**Task prompt:** Return every line of the listing below, unchanged, from its first line to the line holding "Calculations on BiPb6TlCs8O12", that line included.

= Beginning of Section =

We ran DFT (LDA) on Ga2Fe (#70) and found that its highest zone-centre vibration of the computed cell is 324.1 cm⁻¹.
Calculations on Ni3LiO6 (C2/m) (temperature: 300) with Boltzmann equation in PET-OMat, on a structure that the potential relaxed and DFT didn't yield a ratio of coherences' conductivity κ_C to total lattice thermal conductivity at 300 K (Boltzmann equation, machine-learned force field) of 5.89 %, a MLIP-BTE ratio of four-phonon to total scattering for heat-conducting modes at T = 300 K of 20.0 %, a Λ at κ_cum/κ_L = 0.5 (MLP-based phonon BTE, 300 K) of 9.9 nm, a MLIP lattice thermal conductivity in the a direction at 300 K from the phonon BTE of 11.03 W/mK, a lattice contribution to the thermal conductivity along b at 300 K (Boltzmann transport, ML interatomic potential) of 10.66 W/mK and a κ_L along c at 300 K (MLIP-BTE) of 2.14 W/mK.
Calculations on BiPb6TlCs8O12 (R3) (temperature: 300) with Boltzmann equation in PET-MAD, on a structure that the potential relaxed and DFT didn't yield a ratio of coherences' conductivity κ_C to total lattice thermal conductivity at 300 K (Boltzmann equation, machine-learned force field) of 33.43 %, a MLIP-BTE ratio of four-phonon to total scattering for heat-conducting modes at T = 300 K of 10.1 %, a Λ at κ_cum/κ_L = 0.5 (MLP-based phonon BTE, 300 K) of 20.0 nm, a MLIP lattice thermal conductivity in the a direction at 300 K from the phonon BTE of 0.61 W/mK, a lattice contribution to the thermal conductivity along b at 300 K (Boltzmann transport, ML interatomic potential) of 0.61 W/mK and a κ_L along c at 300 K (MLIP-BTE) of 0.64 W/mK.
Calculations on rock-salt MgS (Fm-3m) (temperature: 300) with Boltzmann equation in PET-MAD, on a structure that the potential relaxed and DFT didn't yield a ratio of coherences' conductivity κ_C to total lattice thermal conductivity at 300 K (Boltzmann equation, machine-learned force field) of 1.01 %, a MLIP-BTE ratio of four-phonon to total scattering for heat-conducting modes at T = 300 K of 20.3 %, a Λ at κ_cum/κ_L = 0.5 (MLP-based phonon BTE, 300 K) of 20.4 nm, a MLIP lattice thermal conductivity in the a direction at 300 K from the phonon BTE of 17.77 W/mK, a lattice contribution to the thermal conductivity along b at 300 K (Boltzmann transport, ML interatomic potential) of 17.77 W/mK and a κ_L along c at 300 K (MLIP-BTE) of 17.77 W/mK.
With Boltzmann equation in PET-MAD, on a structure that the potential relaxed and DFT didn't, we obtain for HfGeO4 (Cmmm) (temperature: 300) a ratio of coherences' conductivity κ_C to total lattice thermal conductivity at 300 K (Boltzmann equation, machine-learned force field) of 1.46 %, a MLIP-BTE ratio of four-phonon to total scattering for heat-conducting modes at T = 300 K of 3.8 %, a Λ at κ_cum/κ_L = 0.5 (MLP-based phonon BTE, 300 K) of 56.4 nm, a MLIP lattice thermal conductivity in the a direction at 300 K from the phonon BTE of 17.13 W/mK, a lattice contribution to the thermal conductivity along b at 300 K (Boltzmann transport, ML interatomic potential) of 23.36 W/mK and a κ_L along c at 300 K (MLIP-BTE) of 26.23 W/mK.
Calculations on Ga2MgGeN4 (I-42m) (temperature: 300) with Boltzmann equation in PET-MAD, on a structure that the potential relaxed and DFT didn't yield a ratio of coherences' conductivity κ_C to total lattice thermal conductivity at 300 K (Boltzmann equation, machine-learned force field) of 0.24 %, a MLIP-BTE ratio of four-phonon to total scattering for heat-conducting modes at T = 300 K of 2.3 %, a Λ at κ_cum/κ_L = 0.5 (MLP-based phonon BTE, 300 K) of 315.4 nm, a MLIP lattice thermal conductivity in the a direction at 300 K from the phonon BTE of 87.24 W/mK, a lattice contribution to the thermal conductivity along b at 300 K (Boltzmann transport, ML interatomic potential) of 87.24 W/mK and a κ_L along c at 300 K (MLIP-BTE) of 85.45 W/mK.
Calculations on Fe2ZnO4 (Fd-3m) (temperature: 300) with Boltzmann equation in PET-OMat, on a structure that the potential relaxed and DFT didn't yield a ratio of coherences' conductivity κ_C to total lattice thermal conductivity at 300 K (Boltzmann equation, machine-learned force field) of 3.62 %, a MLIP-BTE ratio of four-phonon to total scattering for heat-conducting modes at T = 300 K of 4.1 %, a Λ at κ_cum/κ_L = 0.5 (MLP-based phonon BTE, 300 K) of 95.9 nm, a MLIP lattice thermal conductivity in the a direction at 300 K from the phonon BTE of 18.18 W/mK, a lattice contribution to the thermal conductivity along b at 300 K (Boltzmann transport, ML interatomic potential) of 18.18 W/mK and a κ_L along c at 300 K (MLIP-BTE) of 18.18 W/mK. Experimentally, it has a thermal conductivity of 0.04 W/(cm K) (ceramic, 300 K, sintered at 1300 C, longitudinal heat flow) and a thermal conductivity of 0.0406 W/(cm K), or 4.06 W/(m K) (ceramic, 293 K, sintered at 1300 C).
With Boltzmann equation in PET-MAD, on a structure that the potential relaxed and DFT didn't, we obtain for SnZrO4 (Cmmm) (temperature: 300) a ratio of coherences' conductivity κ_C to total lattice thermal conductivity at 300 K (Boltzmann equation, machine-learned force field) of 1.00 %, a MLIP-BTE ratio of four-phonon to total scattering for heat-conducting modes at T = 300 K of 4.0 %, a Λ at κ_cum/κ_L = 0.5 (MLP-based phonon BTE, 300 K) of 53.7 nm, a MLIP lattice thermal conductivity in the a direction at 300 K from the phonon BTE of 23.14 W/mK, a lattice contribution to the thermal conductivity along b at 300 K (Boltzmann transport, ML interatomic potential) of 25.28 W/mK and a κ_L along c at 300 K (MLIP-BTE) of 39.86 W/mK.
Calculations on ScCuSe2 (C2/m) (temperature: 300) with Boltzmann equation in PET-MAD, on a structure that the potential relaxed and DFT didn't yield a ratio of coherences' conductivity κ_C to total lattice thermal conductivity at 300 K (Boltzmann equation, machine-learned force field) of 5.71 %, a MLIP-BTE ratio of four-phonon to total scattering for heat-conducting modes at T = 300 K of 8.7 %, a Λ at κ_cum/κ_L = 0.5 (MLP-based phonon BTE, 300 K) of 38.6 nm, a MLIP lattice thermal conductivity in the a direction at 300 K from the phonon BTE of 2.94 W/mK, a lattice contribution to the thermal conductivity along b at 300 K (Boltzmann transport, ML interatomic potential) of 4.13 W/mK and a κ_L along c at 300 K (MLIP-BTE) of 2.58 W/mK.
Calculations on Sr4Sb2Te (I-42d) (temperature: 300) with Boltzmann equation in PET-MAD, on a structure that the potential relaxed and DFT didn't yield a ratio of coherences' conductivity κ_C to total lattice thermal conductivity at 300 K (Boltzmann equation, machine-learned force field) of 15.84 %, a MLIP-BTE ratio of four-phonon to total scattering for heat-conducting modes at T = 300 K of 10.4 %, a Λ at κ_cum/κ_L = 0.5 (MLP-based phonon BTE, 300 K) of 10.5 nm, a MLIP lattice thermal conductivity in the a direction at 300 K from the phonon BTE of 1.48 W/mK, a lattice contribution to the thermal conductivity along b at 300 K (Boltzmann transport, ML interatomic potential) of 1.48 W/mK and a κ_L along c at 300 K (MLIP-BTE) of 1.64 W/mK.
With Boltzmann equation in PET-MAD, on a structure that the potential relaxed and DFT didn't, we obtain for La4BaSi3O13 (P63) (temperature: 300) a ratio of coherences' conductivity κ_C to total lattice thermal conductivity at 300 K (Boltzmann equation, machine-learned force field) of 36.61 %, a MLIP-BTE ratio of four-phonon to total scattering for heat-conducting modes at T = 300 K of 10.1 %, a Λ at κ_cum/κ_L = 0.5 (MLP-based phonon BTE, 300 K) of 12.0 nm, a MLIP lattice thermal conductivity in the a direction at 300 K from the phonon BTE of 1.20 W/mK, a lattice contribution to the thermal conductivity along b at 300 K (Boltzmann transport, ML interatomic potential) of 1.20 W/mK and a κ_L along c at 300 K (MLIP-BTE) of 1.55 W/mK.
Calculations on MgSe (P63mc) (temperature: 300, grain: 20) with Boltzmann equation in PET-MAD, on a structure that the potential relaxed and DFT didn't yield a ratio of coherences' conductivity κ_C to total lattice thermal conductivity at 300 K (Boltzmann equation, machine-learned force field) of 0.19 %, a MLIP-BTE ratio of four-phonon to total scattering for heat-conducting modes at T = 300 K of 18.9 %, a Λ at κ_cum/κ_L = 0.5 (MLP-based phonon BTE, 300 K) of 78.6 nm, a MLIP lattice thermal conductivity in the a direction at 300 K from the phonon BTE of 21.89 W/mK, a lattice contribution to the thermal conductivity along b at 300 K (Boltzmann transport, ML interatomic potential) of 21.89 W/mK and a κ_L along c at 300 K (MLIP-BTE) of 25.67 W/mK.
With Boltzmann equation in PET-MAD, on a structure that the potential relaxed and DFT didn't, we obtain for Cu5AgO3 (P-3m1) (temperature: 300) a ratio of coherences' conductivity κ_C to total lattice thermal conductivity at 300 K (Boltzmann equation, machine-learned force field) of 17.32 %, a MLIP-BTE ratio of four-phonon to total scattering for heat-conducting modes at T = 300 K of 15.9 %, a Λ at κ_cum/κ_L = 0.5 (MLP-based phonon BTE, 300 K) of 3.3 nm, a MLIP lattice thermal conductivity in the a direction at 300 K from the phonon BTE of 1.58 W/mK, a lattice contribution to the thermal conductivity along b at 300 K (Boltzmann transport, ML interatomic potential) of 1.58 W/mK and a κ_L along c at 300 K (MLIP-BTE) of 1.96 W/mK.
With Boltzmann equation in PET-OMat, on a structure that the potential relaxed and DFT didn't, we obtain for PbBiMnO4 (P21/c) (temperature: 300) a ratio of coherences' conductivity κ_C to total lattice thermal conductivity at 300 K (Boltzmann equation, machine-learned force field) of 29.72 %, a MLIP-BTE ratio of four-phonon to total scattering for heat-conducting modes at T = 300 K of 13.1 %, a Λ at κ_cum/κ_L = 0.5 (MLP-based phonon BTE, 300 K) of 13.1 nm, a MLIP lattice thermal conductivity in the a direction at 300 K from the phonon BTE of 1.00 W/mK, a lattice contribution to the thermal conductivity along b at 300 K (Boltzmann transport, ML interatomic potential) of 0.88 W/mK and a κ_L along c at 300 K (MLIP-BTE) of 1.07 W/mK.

= End of Section =

**Output for this exercise:**
We ran DFT (LDA) on Ga2Fe (#70) and found that its highest zone-centre vibration of the computed cell is 324.1 cm⁻¹.
Calculations on Ni3LiO6 (C2/m) (temperature: 300) with Boltzmann equation in PET-OMat, on a structure that the potential relaxed and DFT didn't yield a ratio of coherences' conductivity κ_C to total lattice thermal conductivity at 300 K (Boltzmann equation, machine-learned force field) of 5.89 %, a MLIP-BTE ratio of four-phonon to total scattering for heat-conducting modes at T = 300 K of 20.0 %, a Λ at κ_cum/κ_L = 0.5 (MLP-based phonon BTE, 300 K) of 9.9 nm, a MLIP lattice thermal conductivity in the a direction at 300 K from the phonon BTE of 11.03 W/mK, a lattice contribution to the thermal conductivity along b at 300 K (Boltzmann transport, ML interatomic potential) of 10.66 W/mK and a κ_L along c at 300 K (MLIP-BTE) of 2.14 W/mK.
Calculations on BiPb6TlCs8O12 (R3) (temperature: 300) with Boltzmann equation in PET-MAD, on a structure that the potential relaxed and DFT didn't yield a ratio of coherences' conductivity κ_C to total lattice thermal conductivity at 300 K (Boltzmann equation, machine-learned force field) of 33.43 %, a MLIP-BTE ratio of four-phonon to total scattering for heat-conducting modes at T = 300 K of 10.1 %, a Λ at κ_cum/κ_L = 0.5 (MLP-based phonon BTE, 300 K) of 20.0 nm, a MLIP lattice thermal conductivity in the a direction at 300 K from the phonon BTE of 0.61 W/mK, a lattice contribution to the thermal conductivity along b at 300 K (Boltzmann transport, ML interatomic potential) of 0.61 W/mK and a κ_L along c at 300 K (MLIP-BTE) of 0.64 W/mK.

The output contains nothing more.